Shakespeare's play has inspired two flagship Bolshoi productions, Leonid Lavrovsky's in 1940 and Yuri Grigorovich's in 1979, so there was considerable expectation riding on this one. A lack of directorial and choreographic inventiveness, however, allowed the piece to sink like a stone.
In order to highlight the hostility of the other characters towards the lovers (Denis Savin and Maria Alexandrova) Donnellan has the corps de ballet on stage for almost all of the 90 minutes of the action, and the massed ranks of the Montagues and Capulets repeatedly act as physical barriers to the lovers' union. That love can be thwarted by the expectations of family and society is worth stating once, but it is too obvious a concept to bear constant repetition.
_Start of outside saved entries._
compound & space group & case & measured & functional & remark & highest zone-center phonon [cm⁻¹] \\
\hline
Sn$_2$S$_5$ & C2/m, No. 12 & - & - & PBEsol & without LO-TO splitting & 409 \\
zinc-blende CdTe & F-43m & - & highest zone-centre phonon = 141 cm⁻¹ (Raman scattering) & Stillinger-Weber (force field) & without LO-TO splitting & 170 \\
PtTe2 & Pnnm & - & - & BEEF-vdW & without LO-TO splitting & 143 \\
Hg₄SSeTe₂ & I-42m, #121 & +2.4% strain along [110], no Poisson relaxation & - & PBEsol & without LO-TO splitting & 223 \\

Of the protagonists, only Alexandrova's disco-bunny Juliet is able to build any kind of character, forcing life into Poklitaru's inert choreography by her sheer force of will. Savin's Romeo does his best, but comes across as if he were Gareth from The Office, and he is unconvincingly roused to a frenzy of stabbing when Denis Medvedev's spivvy Tybalt murders Yuri Klevtsov's cross-dressing Mercutio.
There is no attempt at leitmotif , nor any attempt at expressing individual personality through dance. All of the steps are drawn willy-nilly from the same modernistic grab-bag, and include borrowings reminiscent of, among other sources, Jerome Robbins's dances for West Side Story and the ballets of Mats Ek.
That the production ever saw the light of day suggests a troubling lack of discrimination on the part of Alexei Ratmansky, the Bolshoi's new director. His dancers clearly saw the way the wind was blowing - of the 13 principals on this tour, only Alexandrova has had anything to do with it. The single star rating above this review is hers. For valour.